24. MISCELLANEOUS PROVISIONS

 

Each Party shall refrain from making any commitment in the name and/or on behalf of the other.

Each Party remains solely responsible for its actions, allegations, commitments, services, products and personnel.

The headings being inserted only for convenience, in the event of any difficulty of interpretation between any of the headings appearing at the head of the clauses and the content of any of the clauses, the headings shall be declared non-existent.

The Contractual Documents express the entirety of the Parties’ obligations with respect to its subject matter. No general or specific conditions contained in the documents sent, exchanged or delivered by the Parties may be incorporated into the Contractual Documents.

Any modification may only be made by means of a written amendment duly signed by the authorized representatives of each of the Parties.

If any of the provisions of the General Conditions were to be found to be null and void under a rule of law in force or a final court decision, it would then be deemed unwritten, without thereby rendering the General Conditions null and void or altering the validity of its other provisions.

The fact that either Party does not claim the application of any clause of the General Conditions or acquiesces in its non-performance, whether permanently or temporarily, may not be interpreted as a waiver by that Party of the rights arising for it from said clause.

The Parties elect domicile at their registered office indicated at the top of this document.

 

25. CONTRACTUAL DOCUMENTS

 

The relations between the Parties are governed by the General Conditions as well as by the following other Contractual Documents:

In the event of any contradiction, the General Conditions shall prevail over the other Contractual Documents.

The Contractual Documents constitute the entire agreement between the Parties.

Thus, it is expressly agreed between the Parties that any general conditions of the CLIENT or any other similar document published or usually used by the CLIENT are not enforceable and are expressly excluded from the scope of the Contractual Documents.
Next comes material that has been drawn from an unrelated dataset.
r2SCAN+rVV10//rev-vdW-DF2 run on Langmuir–Hinshelwood step cyclo[CCCH₂CH₂CHCHCH₂CH₂](a) + O(a) → cyclo[CCCH₂CH₂CHCHCH₂CH](a) + OH(a) over Ru(0001) (remark: the same calculation in rev-vdW-DF2 missed its lab check) finished: activation barrier from the separately adsorbed reactants = 1.58 eV
r2SCAN+rVV10//rev-vdW-DF2 run on Langmuir–Hinshelwood step cyclo[C(CCH)CHCH(O)CHCHCH](a) + O(a) → cyclo[C(CC)CHCH(O)CHCHCH](a) + OH(a) over Mo(111) (remark: the same calculation in rev-vdW-DF2 missed its lab check) finished: activation barrier from the separately adsorbed reactants = 1.05 eV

The Contractual Documents cancel and replace any communication, oral or written, between the Parties prior to the signing of the Estimate.

 

26. PRIOR CONCILIATION

 

In the event of a dispute arising between them concerning the interpretation or execution of the Contractual Documents, and except in cases of non-compliance with settlement deadlines, the Parties will endeavour to find an amicable solution to their dispute as soon as possible.

For this purpose, as soon as a Party identifies a dispute with the other Party, it may request the convening of a meeting in order to discuss the settlement of the issue which is the subject of the dispute.

This summons will be made by any means. This meeting will be held within a maximum of 15 days from receipt of the request which will be sent by registered letter with acknowledgment of receipt.

If, within this period of 15 days, no solution is found, ratified by a written agreement signed by the representatives of the Parties or if the meeting has not taken place, the amicable procedure will be considered as terminated.

 

27. LAW AND JURISDICTION

 

The Contractual Documents are governed by French law.

IN THE EVENT OF A DISPUTE AND AFTER AN ATTEMPT AT AMICABLE CONCILIATION, EXPRESS JURISDICTION IS ATTRIBUTED TO THE COURTS OF PARIS, NOTWITHSTANDING MULTIPLE DEFENDANTS OR THIRD-PARTY CALLS, EVEN FOR EMERGENCY PROCEDURES OR CONSERVATORY PROCEDURES, IN SUMMARY PROCEEDINGS OR ON REQUEST.